Even if they are surrounded by enemies ready to pounce at their first lapse, public figures can get away with a lot if their misdeeds are only a matter of gossip. The U.S. President, in particular, is well insulated against excessively prying eyes. Warren Harding employed the Secret Service to keep watch over his liaisons in the White House. Franklin Roosevelt's affair with his wife's social secretary, Lucy Mercer, was successfully kept out of print even though it almost broke up his marriage. Washington gossips amused themselves with stories about John Kennedy's attentiveness to pretty girls; yet no hint of scandal emerged to damage his career.

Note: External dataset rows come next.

hexagonal strontium zinc copper arsenide (Sr2ZnCuAs2) (space group P-6m2, No. 187) was studied in DFT-PBEsol, where its density of states within about 0.2 eV of the Fermi level equals 0.485 states/eV per atom, its shear modulus (Hill average) equals 34.55 GPa, its Young's modulus (Hill average) equals 86.16 GPa, its elastic constant C11 equals 120.4 GPa, its elastic constant C12 equals 44.16 GPa and its elastic constant C13 equals 30.51 GPa.
Within MN12-L, rhombohedral Zr-Ir-Co compound Zr2IrCo3 (space group R-3m, No. 166) is found to have a density of states within about 0.2 eV of the Fermi level of 1.081 states/eV per atom.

| compound | space group | method | volume [Å³ per atom] | expt. |
|---|---|---|---|---|
| monoclinic AlNaSSe | C2/c, #15 | DFT-r2SCAN | 23 | - |
| orthorhombic BNa3O3 | Cmc21, #36 | DFT-r2SCAN | 12 | BNa3O3 (P21/c): volume 12.18 Å³/atom (diffraction) |
| rhombohedral Ga4GeS4Si | R3m, #160 | DFT-r2SCAN | 22 | - |
| La2NiN2 | I4/mmm | r²SCAN+rVV10 | 17 | - |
1. elementary step cyclo[C(CHCH)CHCHCHCH]* + O* -> cyclo[C(CHCH)CCHCHCH]* + OH* on the Rh(211) surface: r²SCAN+rVV10//rev-vdW-DF2 (remark: the same calculation in rev-vdW-DF2 missed its lab check; the slab's lower magnetic state isn't used) activation energy relative to the separately adsorbed reactants 1.00 eV
2. gaseous Mo(OH)3, name: trihydroxomolybdenum: ωB97M-V//ωB97X-D3(BJ) ΔE<sub>relax</sub> (anion, neutral geometry → anion geometry) -0.20 eV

formula, symmetry, case, theory, remark, result, observed
Al5P2As3, Cm, -, GGA-PBEsol, -, Al-site bond length averaged over the 4 nearest neighbours 2.423 angstrom, -
Pd2Co2GeSi, P-6m2, -, GGA-PBE, not the ground state; doubtful, magnetization M 0.38 μB per atom, -
Al4As3PO16, I-4, -3% uniaxial deformation along [001], GGA-PBE, -, average Poisson strain 1.127 %, -
Hf2Zr3O10, I4/mmm, +2% (001) biaxial strain, GGA-PBEsol, -, electron effective mass 0.80 mₑ, -
CSi2, I-4m2, -, GGA-PBEsol, -, "elastic stiffness coefficient c33 289.0 GPa; elastic stiffness coefficient c44 89.08 GPa; Poisson's ratio νH in the Hill approximation 0.300; calculated Vickers hardness (empirical relation) 10.86 GPa; speed of sound (longitudinal, polycrystalline) 9.270 km/s; speed of sound (shear waves, polycrystal) 4.951 km/s", -
zabuyelite (Li2CO3), C2/c, +2.4% (001) biaxial strain, SevenNet-0 (machine-learned potential), -, atomic volume 10.5 Å³ per atom, unstrained Li2CO3 (C2/c): volume = 9.73 Å³/atom (diffraction)
HfPtSn, F-43m, -, GW (G₀W₀@PBE), -, computed energy band gap 1.18 eV, -
Mn2OTe, P-6m2, -, GGA-PBEsol, -, magnetization M 0.00 μB per atom, -
Ga2Ge4O11, P-1, in the In2Ge4O11 lattice, DFT-LDA, -, electron effective mass 0.33 mₑ, -
ZrTiPb2, Pmma, +2% uniaxial deformation along [100], GGA-PBE, -, DOS near EF (about ±0.2 eV) 0.530 states/eV per atom, -
A15 Nb3Ir, -, +1.2% (001) biaxial strain, r2SCAN meta-GGA, "doubtful: the k-mesh, or the interpolation on it, may be too coarse", DOS near EF (about ±0.2 eV) 0.569 states/eV per atom, -
BaSrTi2O6, Fm-3m, +2% (111) biaxial strain, PET-MAD-S 1.6 (machine-learned potential), -, energy relative to the unstrained structure 11.10 meV per atom; average in-plane stress (tensile positive) 7.002 GPa, -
DFT results

formula & space group & theory & bulk modulus [GPa] \\
\hline
InGa$_3$P$_3$As & #6 & r2SCAN meta-GGA & 78 \\
Mg$_6$Bi$_2$N & #225 & MACE-MPA-0 (machine-learned potential) & 45 \\
LaCoPdP2 & P4/nmm & PET-OMat-S (machine-learned potential) & 134 \\
Sc$_2$Ni$_3$SnGe & #6 & MACE-MPA-0 (machine-learned potential) & 120 \\
Ca$_4$IrRh$_2$PtSi$_4$ & #6 & MACE-MPA-0 (machine-learned potential) & 79 \\
KAgC$_2$ & #123 & GGA-PBEsol & 34 \\
Cu$_2$Ag$_2$Al$_3$ & #1 & PET-MAD-S 1.6 (machine-learned potential) & 96 \\
TiCu$_2$Ge & #123 & HSE06 hybrid DFT & 130 \\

| compound | space group | system | theory | remark | isotropic ²⁹Si hyperfine coupling a [MHz] | axial ²⁹Si hyperfine coupling b (A∥ = a + 2b) [MHz] |
|---|---|---|---|---|---|---|
| diamond cubic Si | Fd-3m, No. 227 | Y in an interstitial position, charge 0, spin 3/2, about Td symmetry, nucleus: Si with 4 Si at 2.35 to 2.36 Å, 8.07 Å from the atom with the most spin, mean of 24 alike | r2SCAN on HSE06 geometries | the ground state is unsure; probably depends on the cell's size; rough, as it's sensitive to the k-mesh; the isotropic part lacks core polarization | -4.57 | -0.08 |
| 4H-SiC | P63mc | F on C's site next to a vacancy of Si, 4H polytype, charge 0, spin 1/2, on the hexagonal site of C and the quasi-cubic site of Si, about C1 symmetry, nucleus: Si with 4 C at 1.83 to 1.90 Å, 1.83 Å from the atom with the most spin, the 2nd highest in isotropic coupling's size of 3 such | DD-PBE0 on HSE06 geometries | the isotropic part lacks core polarization | 25.2 | 0.39 |
| β-Si3N4 | P6_3/m, No. 176 | Mn dopant on a Si site, charge +1, spin 1, about Cs symmetry, nucleus: Si with 4 N at 1.72 to 1.77 Å, 3.11 Å from the atom with the most spin, mean of 2 alike | DD-PBE0 on HSE06 geometries | the isotropic part lacks core polarization | -6.16 | -1.01 |
| quartz (SiO2) | P3_221, No. 154 | defect pair of F in an interstitial position and a N dopant on an O site, charge +1, spin 1/2, about C1 symmetry, nucleus: Si with 3 O at 1.58 Å and 1 N at 1.84 Å, 1.84 Å from the atom with the most spin | DFT-HSE06 | the isotropic part lacks core polarization | 24.9 | 0.27 |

At the vdW-DF2 level, a neutral Rh-site vacancy (V_Rh) in SrRh₄P₃ in P4/mmm, tetragonal (32-atom supercell, referenced to the pure elements) (remark: doubtful: it includes the strain energy of another functional's geometry) shows a formation energy of 0.73 eV.

According to PBEsol, a neutral Br-site vacancy (V_Br) (5-fold site) in Cs₅Br₃I₂ in C2/m, monoclinic (30-atom supercell, referenced to the pure elements) has a formation energy of 3.98 eV.

At the r2SCAN level, a neutral Pt-site vacancy (V_Pt) in Sc₃Ru₂Pt in P3̄m1, trigonal (36-atom supercell, referenced to the pure elements) shows a formation energy of 3.79 eV.

At the PET-MAD-S 1.6 (machine-learned potential) level, neutral N at an interstitial site (Nᵢ) in Hf₂TiPt₉ in P4/mmm, tetragonal (24-atom supercell, referenced to the pure elements) shows a formation energy of 1.65 eV.

According to PBEsol, neutral antisite Si on the C sublattice (Si_C) in Nb₄C₂SiSn in P6̄m2, hexagonal (32-atom supercell, referenced to the pure elements) has a formation energy of 2.63 eV.

At the MACE-MPA-0 (machine-learned potential) level, neutral antisite Ca on the Sb sublattice (Ca_Sb) (3-fold site) in CaSb₃ in C2/m, monoclinic (Sb-rich limit, 32-atom supercell) shows a formation energy of 0.77 eV.

At the OFR2 level, a neutral Se-site vacancy (V_Se) (6-fold site) in Sb₄Se₃ in R3̄m, rhombohedral (Sb-rich limit, 28-atom supercell) (remark: doubtful: it includes the strain energy of another functional's geometry) shows a formation energy of 1.52 eV.

At the r2SCAN level, neutral antisite Si on the Ti sublattice (Si_Ti) (11-fold site) in Ti₅Ge₂Si in Fmmm, orthorhombic (32-atom supercell, referenced to the pure elements) shows a formation energy of 1.51 eV.

At the r²SCAN+D3(BJ) level, a neutral Sn-site vacancy (V_Sn) (site 2 of 2) in TiSnS₄ in P3m1, trigonal (36-atom supercell, referenced to the pure elements) shows a formation energy of 6.20 eV.

According to BLYP, a neutral Pt vacancy (site 5 of 5) in MgHfPt14 in P4/mmm (32-atom cell, from the pure elements) (remark: doubtful: it includes the strain energy of another functional's geometry) has a formation energy of 0.27 eV.

According to rVV10, a neutral Hf-site vacancy (V_Hf) (site 3 of 3) in Hf₃S₄Te₂ in P3m1, trigonal (36-atom supercell, referenced to the pure elements) (remark: doubtful: the cell, or its vacuum, may be too small for this result) has a formation energy of 4.05 eV.

At the r²SCAN+D3(BJ) level, a neutral Zr vacancy (site 3 of 4) in Sr4Zr4O11 in P1 (38-atom cell, from the pure elements) (remark: doubtful: it includes the strain energy of another functional's geometry) shows a formation energy of 1.88 eV.

At the MACE-MPA-0 (machine-learned potential) level, neutral antisite Fe on the Pd sublattice (Fe_Pd) (site 3 of 3) in FePd₃ in I4/mmm, tetragonal (Pd-rich limit, 32-atom supercell) shows a formation energy of 0.53 eV.

According to HSE06, a neutral Ca-site vacancy (V_Ca) in Ca₂Rh₃P in R3̄m, rhombohedral (24-atom supercell, referenced to the pure elements) (remark: doubtful: it includes the strain energy of another functional's geometry) has a formation energy of 1.92 eV.

At the HSE06 level, a neutral C-site vacancy (V_C) (site 4 of 4) in Hf₅Ti₂C₇ in C2/m, monoclinic (42-atom supercell, referenced to the pure elements) (remark: doubtful: it includes the strain energy of another functional's geometry) shows a formation energy of 0.56 eV.

According to PET-OMAD-S (machine-learned potential), a neutral Pt-site vacancy (V_Pt) (site 2 of 4) in Ca₂Pt₇CuP₃ in I4̄m2, tetragonal (26-atom supercell, referenced to the pure elements) has a formation energy of 1.84 eV.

There is a kind of safety in the undocumented rumor. On the other hand, even relatively innocuous events can become damaging once they are matters of public record. Justice Hugo Black's brief, youthful membership in the Ku Klux Klan did nothing to shape his judicial philosophy; yet when Black's Klan affiliation was revealed shortly after his appointment to the Supreme Court, he was almost forced to resign. Nelson Rockefeller had a possible shot at the Republican presidential nomination in 1964. But he was removed from contention when he divorced his wife of 18 years to marry a mother of four, who lost custody of her children by choosing to marry Rocky.

The kind of private behavior that is tolerated in public figures varies considerably from nation to nation. Each country has its own unwritten code of seemly behavior. It would have been acceptable for the Prince of Wales to carry on a discreet affair with Mrs. Wallis Simpson, if he had wanted to; but for him as King Edward VIII to marry a divorced American woman was unthinkable. Class resentment and sexual envy were aroused in the British public by the disclosure that the Tory Secretary of State for War, John Profumo, had fraternized with Christine Keeler and assorted other shady characters. But when Profumo lied about the matter to the House of Commons, he destroyed his standing with the Establishment as well. Such flouting of tradition brought about his own resignation and contributed to a Labor victory the following year.